▶ **WHAT THE EXERCISE ASKS**
Please return only the lines from the one holding "The geometry is" through the one holding "SevenNet-l3i5 | n/a | under 1 s on 1 CPU", exactly as they appear in the records below, both ends included.

▶ **TASK INPUTS**
Crystal record: BaSrTiO4 (I4mm)

The starting structure is that of Sr2TiO4 (I4/mmm), with 1/2 of the Sr replaced by Ba in one ordered arrangement.

Method
The geometry is from PBEsol (Quantum ESPRESSO, 40 Ry cutoff) under symmetry constraints. Single-point runs followed with the hybrid HSE06 (VASP) and r2SCAN (VASP). Values from the machine-learned potential SevenNet-l3i5 follow a separate relaxation.

Computing times, on virtual CPUs of a shared server
Method | k-points | One run
PBEsol (Quantum ESPRESSO) | 6×6×6 | 2.1 min on 1 CPU
r2SCAN (VASP) | 6×6×6 | not given
HSE06 (VASP) | 4×4×4 | not given
SevenNet-l3i5 | n/a | under 1 s on 1 CPU
One run is the wall time to compute the 7-atom cell from scratch, at fixed geometry with those k-points, plus any analysis of its bands, orbitals and charges, which differs between methods.

Structure
The crystal is tetragonal (I4mm). Its primitive cell in POSCAR format:
BaSrTiO4
1.0
-3.9331 0 0
0 3.9331 0
1.9665 -1.9665 -6.46
O Ti Sr Ba
4 1 1 1
Direct
0.1523 0.1523 0.3046
0.8458 0.8458 0.6917
0.0041 0.5041 0.0082
0.5041 0.0041 0.0082
0.0014 0.0014 0.0028
0.6404 0.6404 0.2807
0.3519 0.3519 0.7038

Ti has 6 O at 1.95 to 2.01 Å.

Properties
Property | Method and value
Band gap (eV) | PBEsol gives 1.92, HSE06 gives 3.41, r2SCAN gives 2.35
Formation energy (eV/atom) | PBEsol gives −3.120, SevenNet-l3i5 gives −2.996
Volume per atom (Å³) | PBEsol gives 14.28, SevenNet-l3i5 gives 14.94
Bulk modulus (GPa) | PBEsol gives 124
Shear modulus (GPa) | PBEsol gives 64
Debye temperature from elasticity (K) | PBEsol gives 461

In PBEsol the gap is indirect; the valence edge is mainly O p; the conduction edge is mainly Ti d.

Stability
At 0 K, PBEsol finds no imaginary vibration at the zone centre, though SevenNet-l3i5 finds it unstable, with imaginary vibration at the zone centre (down to 82i cm⁻¹).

Crystal record: TmVRh (Pnma)

The starting structure is that of TmRuSi (Pnma), with Si replaced by V, and Ru replaced by Rh.

VASP relaxed the atoms and the lattice in PBE, with PBE PAW potentials (V_pv, Rh_pv, Tm_3), a 520 eV cutoff, Gaussian smearing of 0.1 eV and 4×6×4 k-points along the computed cell's own vectors. The spins are collinear and spin–orbit coupling is left out, so no moment has an orbital part. An atom's moment is the part within a sphere round it, so the atoms' moments needn't add up to the cell's.

Computing times, on virtual CPUs of a shared Intel Xeon server
Method | k-points | Work | Runs | Total CPU time
PBE (VASP) | 4×6×4 | 1 cell of 12 atoms, relaxed | 6 | 6.5 h
A total includes any relaxation, mostly from another method's geometry, and further runs for band edges, spin states, other properties or references, whose cells and meshes can differ.

The 4f electrons of Tm are frozen in the core, as in Tm³⁺, so no computed moment includes theirs. By Hund's rules the free ion has 7 μB, from spin and orbit together, and a crystal's field can lower that. The PBE formation energy is against the pure elements, each relaxed by the same method, and has no fitted corrections. In a test on known compounds, such values lay typically 0.05 eV per atom from measured enthalpies, and over 0.18 in one case of ten. It doesn't show whether the crystal is stable against other compounds.

Property | Method and value
Net spin moment of the 12-atom cell, without the 4f electrons of Tm | PBE gives 0.00 μB
Formation energy | PBE gives −0.406 eV/atom
Volume | PBE gives 18.69 Å³ per atom

In PBE the state given has no atom with a moment of 0.1 μB or more, and no gap or one of under 0.1 eV. Its spins started with sizes of 2.5 μB on V. The crystal was first relaxed from a start with parallel spins, and two other patterns of signs were then tried at that geometry. Both ended with much the same moments as the first. An order that wasn't tried may lie lower. The relaxation kept the symmetry of the atoms and their starting spins. Any distortions of under 0.02 Å were then averaged out.

The crystal is orthorhombic (Pnma). Its 12-atom cell in POSCAR format:
TmVRh
1.0
6.896 0 0
0 4.2844 0
0 0 7.5912
V Rh Tm
4 4 4
Direct
0.3513 0.25 0.0746
0.6487 0.75 0.9254
0.8513 0.25 0.4254
0.1487 0.75 0.5746
0.7981 0.75 0.5913
0.2019 0.25 0.4087
0.2981 0.75 0.9087
0.7019 0.25 0.0913
0.9906 0.25 0.8158
0.0094 0.75 0.1842
0.4906 0.25 0.6842
0.5094 0.75 0.3158

Spin moments in μB, without the 4f electrons of Tm, in the same order of atoms:
PBE: 0.00 0.00 0.00 0.00 0.00 0.00 0.00 0.00 0.00 0.00 0.00 0.00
TiMo2ReS8 (Imm2)

The starting structure is that of MoS2 (P6_3/mmc), with 1/4 of the Mo replaced by Re and 1/4 of the Mo replaced by Ti in one ordered arrangement.

VASP relaxed the cell in PBE+D3(BJ), with PBE PAW potentials (S, Ti_sv, Mo_sv, Re), a 450 eV cutoff, Gaussian smearing of 0.1 eV.

Computing times, on virtual CPUs of a shared server
Method | k-points | One run
PBE+D3(BJ) (VASP) | 11×11×11 | 3 min on 12 CPUs
rSCAN (VASP) | 11×11×11 | 7.2 min on 16 CPUs
One run is the wall time to compute the 12-atom cell from scratch, at fixed geometry with those k-points, plus any analysis of its bands, orbitals and charges, which differs between methods.

The density of states is a broadened average over interpolated bands, and can be 20% or more from the value at the Fermi level itself. The formation energy's elemental references include the S8 molecule. The k-mesh alone can make changes of about 3% in the density of states, so its trend here is hardly resolved.

The crystal is orthorhombic (Imm2). Its primitive cell in POSCAR format:
TiMo2ReS8
1.0
3.1558 0 0
0 5.5076 0
-1.5779 2.7538 11.9201
S Ti Mo Re
8 1 2 1
Direct
0.9349 0.7303 0.8698
0.8153 0.5177 0.6307
0.0651 0.6001 0.1302
0.6847 0.6481 0.3695
0.4364 0.2348 0.8728
0.3153 0.0176 0.6305
0.5636 0.1075 0.1272
0.1847 0.1484 0.3693
0.5 0.8258 0
0.75 0.9158 0.5
0.25 0.4159 0.5
0 0.3381 0

Property | PBE+D3(BJ)
Formation energy (eV/atom) | −1.007
Volume per atom (Å³) | 17.27
Density of states within 0.4 eV of E_F (states/eV per atom) | 0.19

It has no band gap in PBE+D3(BJ), and the states at the Fermi level are mainly Ti d, Re d and S p.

▶ **OUTPUT BELOW**
The geometry is from PBEsol (Quantum ESPRESSO, 40 Ry cutoff) under symmetry constraints. Single-point runs followed with the hybrid HSE06 (VASP) and r2SCAN (VASP). Values from the machine-learned potential SevenNet-l3i5 follow a separate relaxation.

Computing times, on virtual CPUs of a shared server
Method | k-points | One run
PBEsol (Quantum ESPRESSO) | 6×6×6 | 2.1 min on 1 CPU
r2SCAN (VASP) | 6×6×6 | not given
HSE06 (VASP) | 4×4×4 | not given
SevenNet-l3i5 | n/a | under 1 s on 1 CPU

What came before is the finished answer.